_Work instructions_: Output the material exactly, keeping every line intact.

═════ Available data

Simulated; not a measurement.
{"formula": "VCoGa", "space_group": "P6_3/mmc", "property": "Bader charges", "method": {"name": "r²SCAN, with Bader's analysis of the density", "program": "our DFT code", "known_error": "In our tests on over 100 crystals, our DFT code's and VASP's mean charges of an element differed by 0.01 e in the median, and by about 0.3 e at most, in perchlorates, where our DFT code's match a calculation with all the electrons."}, "notes": ["A Bader charge is not an oxidation state: in a salt it's usually smaller, and in an alloy it also counts how the atoms share the space.", "Our own script averages the atoms' charges, and gives any maximum of the density on a bond between two like atoms of a non-metal or metalloid to those atoms.", "Electrons between the atoms, as in an electride, count as an atom's unless the density has a maximum there.", "The remaining notes are on the crystal's structure and ground state.", "r²SCAN puts the magnetic metals Cr, Fe and Co too low in energy beside many of their compounds, so one that has been made can seem unstable, most of all where that element is among its competing phases."], "caution": "The crystal's structure or ground state is in some doubt; see the notes after the results.", "structure": {"cell": {"a": 4.148, "c": 4.918}, "sites": [["V", "2a", 0, 0, 0], ["Co", "2c", "1/3", "2/3", 0.25], ["Ga", "2d", "1/3", "2/3", 0.75]], "relaxed_in": "r²SCAN", "starting_structure": "a calculated one from the Alexandria database"}, "values": {"mean_charges_e": {"V": 0.86, "Co": -0.62, "Ga": -0.24}, "mean_basin_volumes_Å3": {"V": 10.3, "Co": 13.1, "Ga": 13.3}}, "ground_state": {"method": "r²SCAN", "program": "our DFT code", "energy_above_hull_meV_per_atom": 113, "magnetic_order": "antiferromagnetic", "kind_of_order_is_decided_in_this_method": false}, "notes_on_the_results": {"notes": ["The remaining notes are on the crystal's structure and ground state.", "The magnetic order is undecided, since the lowest states are too close to rank with confidence. DFT often gives a metal weak moments that the real one lacks, so this one's may not be real."]}, "run_times": {"this_property": ["Our DFT code, r²SCAN single point with Bader charges (6 atoms, 1,440 k-points, spin-polarised): 85 s on 4 vCPUs (AMD EPYC)."]}}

1.842, 13.826], [-11.707, 1.828, 13.829], [-8.309, 0.951, 14.267], [-4.002, 0.944, 14.239], [-12.643, 0.952, 14.257], [-6.903, 5.042, 14.531], [-2.59, 4.998, 14.557], [-11.254, 4.954, 14.53], [-6.241, 3.837, 14.394], [-1.916, 3.797, 14.41], [-10.537, 3.78, 14.388], [-6.857, 2.683, 14.802], [-2.524, 2.634, 14.806], [-11.096, 2.6, 14.79], [-6.706, 6.317, 17.241], [-2.619, 5.355, 17.268], [-11.515, 4.364, 17.365], [-7.439, 3.249, 17.332], [-3.353, 2.274, 17.32], [-12.296, 1.18, 17.35], [-8.195, 0.201, 17.318], [-1.944, 8.206, 17.285], [-10.784, 7.261, 17.273], [-8.424, 8.22, 17.384], [-4.338, 7.295, 17.386], [-0.221, 6.326, 17.397], [-9.094, 5.282, 17.41], [-5.014, 4.328, 17.456], [-0.903, 3.351, 17.48], [-9.851, 2.298, 17.45], [-5.75, 1.166, 17.447], [-1.721, 0.117, 17.414], [-8.731, 6.768, 19.333], [-4.643, 5.803, 19.339], [-0.545, 4.816, 19.348], [-9.454, 3.783, 19.334], [-5.382, 2.753, 19.303], [-1.319, 1.728, 19.277], [-10.205, 0.723, 19.294], [-3.955, 8.747, 19.346], [0.129, 7.758, 19.362], [-6.356, 7.758, 19.33], [-2.259, 6.769, 19.332], [-11.119, 5.816, 19.331], [-7.032, 4.797, 19.267], [-2.953, 3.798, 19.264], [-11.868, 2.75, 19.267], [-7.786, 1.729, 19.279], [-3.714, 0.721, 19.267], [-10.443, 8.738, 19.331], [-6.688, 6.267, 21.251], [-2.604, 5.264, 21.251], [-11.492, 4.26, 21.251], [-7.408, 3.256, 21.251], [-3.325, 2.252, 21.251], [-12.213, 1.248, 21.251], [-8.129, 0.245, 21.251], [-1.884, 8.275, 21.251], [-10.772, 7.271, 21.251], [-8.369, 8.275, 21.251], [-4.286, 7.271, 21.251], [-0.202, 6.268, 21.251], [-9.09, 5.264, 21.251], [-5.006, 4.26, 21.251], [-0.923, 3.256, 21.251], [-9.811, 2.252, 21.251], [-5.727, 1.248, 21.251], [-1.643, 0.245, 21.251], [-8.73, 6.769, 23.306], [-4.646, 5.766, 23.306], [-0.562, 4.762, 23.306], [-9.45, 3.758, 23.306], [-5.367, 2.754, 23.306], [-1.283, 1.75, 23.306], [-10.171, 0.747, 23.306], [-3.925, 8.777, 23.306], [0.158, 7.773, 23.306], [-6.328, 7.773, 23.306], [-2.244, 6.769, 23.306], [-11.132, 5.766, 23.306], [-7.048, 4.762, 23.306], [-2.965, 3.758, 23.306], [-11.852, 2.754, 23.306], [-7.769, 1.75, 23.306], [-3.685, 0.747, 23.306], [-10.411, 8.777, 23.306]]}, "run_times": ["search of a film's placings with PET-MAD (207 atoms): 131 s on 16 vCPUs (AMD EPYC).", "r²SCAN+rVV10 relaxation of a slab, 5 runs (72 to 207 atoms): 94 to 596 s each on 16 vCPUs (AMD EPYC, Intel Xeon).", "r²SCAN+rVV10 levels of a slab (207 atoms): 132 s on 16 vCPUs (AMD EPYC)."]}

══════════

_Answer to this problem_:
Simulated; not a measurement.
{"formula": "VCoGa", "space_group": "P6_3/mmc", "property": "Bader charges", "method": {"name": "r²SCAN, with Bader's analysis of the density", "program": "our DFT code", "known_error": "In our tests on over 100 crystals, our DFT code's and VASP's mean charges of an element differed by 0.01 e in the median, and by about 0.3 e at most, in perchlorates, where our DFT code's match a calculation with all the electrons."}, "notes": ["A Bader charge is not an oxidation state: in a salt it's usually smaller, and in an alloy it also counts how the atoms share the space.", "Our own script averages the atoms' charges, and gives any maximum of the density on a bond between two like atoms of a non-metal or metalloid to those atoms.", "Electrons between the atoms, as in an electride, count as an atom's unless the density has a maximum there.", "The remaining notes are on the crystal's structure and ground state.", "r²SCAN puts the magnetic metals Cr, Fe and Co too low in energy beside many of their compounds, so one that has been made can seem unstable, most of all where that element is among its competing phases."], "caution": "The crystal's structure or ground state is in some doubt; see the notes after the results.", "structure": {"cell": {"a": 4.148, "c": 4.918}, "sites": [["V", "2a", 0, 0, 0], ["Co", "2c", "1/3", "2/3", 0.25], ["Ga", "2d", "1/3", "2/3", 0.75]], "relaxed_in": "r²SCAN", "starting_structure": "a calculated one from the Alexandria database"}, "values": {"mean_charges_e": {"V": 0.86, "Co": -0.62, "Ga": -0.24}, "mean_basin_volumes_Å3": {"V": 10.3, "Co": 13.1, "Ga": 13.3}}, "ground_state": {"method": "r²SCAN", "program": "our DFT code", "energy_above_hull_meV_per_atom": 113, "magnetic_order": "antiferromagnetic", "kind_of_order_is_decided_in_this_method": false}, "notes_on_the_results": {"notes": ["The remaining notes are on the crystal's structure and ground state.", "The magnetic order is undecided, since the lowest states are too close to rank with confidence. DFT often gives a metal weak moments that the real one lacks, so this one's may not be real."]}, "run_times": {"this_property": ["Our DFT code, r²SCAN single point with Bader charges (6 atoms, 1,440 k-points, spin-polarised): 85 s on 4 vCPUs (AMD EPYC)."]}}

1.842, 13.826], [-11.707, 1.828, 13.829], [-8.309, 0.951, 14.267], [-4.002, 0.944, 14.239], [-12.643, 0.952, 14.257], [-6.903, 5.042, 14.531], [-2.59, 4.998, 14.557], [-11.254, 4.954, 14.53], [-6.241, 3.837, 14.394], [-1.916, 3.797, 14.41], [-10.537, 3.78, 14.388], [-6.857, 2.683, 14.802], [-2.524, 2.634, 14.806], [-11.096, 2.6, 14.79], [-6.706, 6.317, 17.241], [-2.619, 5.355, 17.268], [-11.515, 4.364, 17.365], [-7.439, 3.249, 17.332], [-3.353, 2.274, 17.32], [-12.296, 1.18, 17.35], [-8.195, 0.201, 17.318], [-1.944, 8.206, 17.285], [-10.784, 7.261, 17.273], [-8.424, 8.22, 17.384], [-4.338, 7.295, 17.386], [-0.221, 6.326, 17.397], [-9.094, 5.282, 17.41], [-5.014, 4.328, 17.456], [-0.903, 3.351, 17.48], [-9.851, 2.298, 17.45], [-5.75, 1.166, 17.447], [-1.721, 0.117, 17.414], [-8.731, 6.768, 19.333], [-4.643, 5.803, 19.339], [-0.545, 4.816, 19.348], [-9.454, 3.783, 19.334], [-5.382, 2.753, 19.303], [-1.319, 1.728, 19.277], [-10.205, 0.723, 19.294], [-3.955, 8.747, 19.346], [0.129, 7.758, 19.362], [-6.356, 7.758, 19.33], [-2.259, 6.769, 19.332], [-11.119, 5.816, 19.331], [-7.032, 4.797, 19.267], [-2.953, 3.798, 19.264], [-11.868, 2.75, 19.267], [-7.786, 1.729, 19.279], [-3.714, 0.721, 19.267], [-10.443, 8.738, 19.331], [-6.688, 6.267, 21.251], [-2.604, 5.264, 21.251], [-11.492, 4.26, 21.251], [-7.408, 3.256, 21.251], [-3.325, 2.252, 21.251], [-12.213, 1.248, 21.251], [-8.129, 0.245, 21.251], [-1.884, 8.275, 21.251], [-10.772, 7.271, 21.251], [-8.369, 8.275, 21.251], [-4.286, 7.271, 21.251], [-0.202, 6.268, 21.251], [-9.09, 5.264, 21.251], [-5.006, 4.26, 21.251], [-0.923, 3.256, 21.251], [-9.811, 2.252, 21.251], [-5.727, 1.248, 21.251], [-1.643, 0.245, 21.251], [-8.73, 6.769, 23.306], [-4.646, 5.766, 23.306], [-0.562, 4.762, 23.306], [-9.45, 3.758, 23.306], [-5.367, 2.754, 23.306], [-1.283, 1.75, 23.306], [-10.171, 0.747, 23.306], [-3.925, 8.777, 23.306], [0.158, 7.773, 23.306], [-6.328, 7.773, 23.306], [-2.244, 6.769, 23.306], [-11.132, 5.766, 23.306], [-7.048, 4.762, 23.306], [-2.965, 3.758, 23.306], [-11.852, 2.754, 23.306], [-7.769, 1.75, 23.306], [-3.685, 0.747, 23.306], [-10.411, 8.777, 23.306]]}, "run_times": ["search of a film's placings with PET-MAD (207 atoms): 131 s on 16 vCPUs (AMD EPYC).", "r²SCAN+rVV10 relaxation of a slab, 5 runs (72 to 207 atoms): 94 to 596 s each on 16 vCPUs (AMD EPYC, Intel Xeon).", "r²SCAN+rVV10 levels of a slab (207 atoms): 132 s on 16 vCPUs (AMD EPYC)."]}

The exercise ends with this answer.